When asked if publicly available photographs aren't, well, exactly that, his response was quite fascinating: "That sounds an awful lot to me like the horrible old cliche of 'well, that's how she dressed, she got what's coming to her.'"

Some might see the horrible old cliche of a lawyer sniffing large bucks and going for them like a bone-espying pooch.

Chaney prefers to offer the analogy of bullying, rather than rape. Surely the presenter knew that by using a photo of someone known to at least some of the attendees, there might be repercussions.

Perhaps, though, that was the misguided point: "See what I could find out about one of you kiddos?"

The Fayette County Schools District won't comment on ongoing litigation but says it has filed a motion for dismissal.

There might be a couple of people wondering what harm was done by showing the image in what was presumably meant to be a helpful context. (Chaney said she tried to settle the matter with the school first, before hiring a lawyer.)

Wellborn insists the school district's director of technology used the image "out of context to suggest that Chelsea is a promiscuous abuser of alcohol."

Oddly, she seems entirely sober in the shot. She's not even holding a drink of any kind.

There might be lateral -- or even literal -- thinkers who wonder about her apparent endorsement of waxing and washing boats, but is there real besmirchment here?

Perhaps there's the suggestion that by simply using this photo, there was an obvious implication that posing next to a cardboard Snoop in a bikini is very bad for your image.

On the other hand, if you want such a photo to be kept private, why sue so that the whole world can see what a promiscuous abuser of alcohol you, well, aren't?

It seems the essence of the escalation here is that Chaney was offended the school didn't ask for her permission to use the shot. Subsequent discussions with the school clearly yielded nothing.

Still, I can't also help wondering about the school district's director of technology.

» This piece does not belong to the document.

When Ti3O5 (C2/m) is calculated with r²SCAN+U with independent particles and r²SCAN+U's gap, at long wavelengths, the independent-particle birefringence Δn in the long-wavelength limit is 0.679 and the static refractive index in the independent-particle approximation is 2.95. Experimentally, Ti3O5 (anosovite, Cmcm) has a refractive index of 2.32 (at 589 nm, greatest principal value).
We ran an independent-particle absorption spectrum (r²SCAN+rVV10, shifted to HSE06's gap) on K2Se3 (Immm) and found that its independent-particle birefringence Δn in the long-wavelength limit is 1.628, its spread in the absorption edge across light polarizations is 1.52 eV, its static refractive index in the independent-particle approximation is 2.96, its high-frequency dielectric constant ε_∞ in the independent-particle approximation is 8.77, its theoretical maximum solar cell efficiency for a film 100 nm thick is 9.0 % and its calculated absorption onset relative to the band gap is 0.86 eV.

This person chose the image to allegedly scare parents and others into talking to their wayward children about their public displays of, um, wantonness.

This seems like a perfectly innocuous image of a perfectly pleasant human being, experiencing something that might be described as "fun."

A clue might be found in the fact that this picture was allegedly taken on a family vacation.

If a bikini picture with a cardboard Snoop was supposed to shock, sicken, and alter hearts and minds, I wonder what passes for outrage in this part of Georgia.